● **What this task involves**:
Using the records below, write out again exactly the lines that begin at the line containing "InAlS₃ in P6₃/mmc, No." and end at the line containing "Ag₂AlGaSe₄ in Aem2, No.", and no other lines.

==== Records for processing

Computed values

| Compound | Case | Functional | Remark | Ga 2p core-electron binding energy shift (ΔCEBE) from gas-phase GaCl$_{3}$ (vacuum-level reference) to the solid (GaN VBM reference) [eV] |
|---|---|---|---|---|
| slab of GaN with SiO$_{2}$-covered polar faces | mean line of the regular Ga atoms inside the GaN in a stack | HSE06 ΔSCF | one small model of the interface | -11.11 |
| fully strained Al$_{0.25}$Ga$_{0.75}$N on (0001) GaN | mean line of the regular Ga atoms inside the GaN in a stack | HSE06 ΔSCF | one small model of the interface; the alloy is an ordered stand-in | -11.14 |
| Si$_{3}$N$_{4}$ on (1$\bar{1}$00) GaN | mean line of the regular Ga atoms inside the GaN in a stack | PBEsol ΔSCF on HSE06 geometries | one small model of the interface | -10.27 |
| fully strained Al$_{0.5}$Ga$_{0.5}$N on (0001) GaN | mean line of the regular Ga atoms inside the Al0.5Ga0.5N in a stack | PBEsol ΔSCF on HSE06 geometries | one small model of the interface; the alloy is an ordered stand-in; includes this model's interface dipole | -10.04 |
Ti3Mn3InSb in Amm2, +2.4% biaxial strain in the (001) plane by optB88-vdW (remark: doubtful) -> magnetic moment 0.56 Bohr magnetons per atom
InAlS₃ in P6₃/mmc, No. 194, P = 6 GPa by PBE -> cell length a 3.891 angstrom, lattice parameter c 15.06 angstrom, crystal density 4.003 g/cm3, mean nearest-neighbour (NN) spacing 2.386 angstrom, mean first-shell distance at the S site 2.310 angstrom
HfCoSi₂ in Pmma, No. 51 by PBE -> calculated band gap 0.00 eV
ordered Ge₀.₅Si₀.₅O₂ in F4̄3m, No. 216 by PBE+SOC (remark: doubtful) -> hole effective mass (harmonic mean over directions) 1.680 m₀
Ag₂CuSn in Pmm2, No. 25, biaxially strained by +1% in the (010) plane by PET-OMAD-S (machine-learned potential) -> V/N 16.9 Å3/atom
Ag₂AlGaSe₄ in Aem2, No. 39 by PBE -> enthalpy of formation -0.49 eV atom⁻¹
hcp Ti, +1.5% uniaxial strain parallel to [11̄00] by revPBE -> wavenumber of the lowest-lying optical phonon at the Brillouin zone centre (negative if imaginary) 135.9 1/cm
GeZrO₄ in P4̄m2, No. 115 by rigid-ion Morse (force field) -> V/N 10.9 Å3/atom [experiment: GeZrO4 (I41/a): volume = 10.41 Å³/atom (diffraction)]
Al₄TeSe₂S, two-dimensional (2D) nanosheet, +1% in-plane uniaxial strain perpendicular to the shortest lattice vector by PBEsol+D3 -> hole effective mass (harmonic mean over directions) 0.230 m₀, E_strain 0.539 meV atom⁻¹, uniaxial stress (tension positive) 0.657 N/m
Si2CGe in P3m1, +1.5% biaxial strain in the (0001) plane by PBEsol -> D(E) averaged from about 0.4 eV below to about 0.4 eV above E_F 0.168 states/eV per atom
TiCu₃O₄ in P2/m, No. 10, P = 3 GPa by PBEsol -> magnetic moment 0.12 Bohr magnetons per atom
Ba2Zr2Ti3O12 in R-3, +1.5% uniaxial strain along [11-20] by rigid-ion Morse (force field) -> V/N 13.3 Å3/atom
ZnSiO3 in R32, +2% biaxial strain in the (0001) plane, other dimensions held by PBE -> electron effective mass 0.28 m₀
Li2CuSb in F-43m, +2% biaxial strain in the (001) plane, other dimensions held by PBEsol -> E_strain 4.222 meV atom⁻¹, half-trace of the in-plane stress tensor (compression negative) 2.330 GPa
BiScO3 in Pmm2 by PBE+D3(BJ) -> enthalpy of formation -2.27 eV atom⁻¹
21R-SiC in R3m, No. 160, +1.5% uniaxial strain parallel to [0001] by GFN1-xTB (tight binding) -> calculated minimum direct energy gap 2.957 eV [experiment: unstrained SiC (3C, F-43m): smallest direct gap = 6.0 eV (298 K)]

========

● **Response to the task**:
InAlS₃ in P6₃/mmc, No. 194, P = 6 GPa by PBE -> cell length a 3.891 angstrom, lattice parameter c 15.06 angstrom, crystal density 4.003 g/cm3, mean nearest-neighbour (NN) spacing 2.386 angstrom, mean first-shell distance at the S site 2.310 angstrom
HfCoSi₂ in Pmma, No. 51 by PBE -> calculated band gap 0.00 eV
ordered Ge₀.₅Si₀.₅O₂ in F4̄3m, No. 216 by PBE+SOC (remark: doubtful) -> hole effective mass (harmonic mean over directions) 1.680 m₀
Ag₂CuSn in Pmm2, No. 25, biaxially strained by +1% in the (010) plane by PET-OMAD-S (machine-learned potential) -> V/N 16.9 Å3/atom
Ag₂AlGaSe₄ in Aem2, No. 39 by PBE -> enthalpy of formation -0.49 eV atom⁻¹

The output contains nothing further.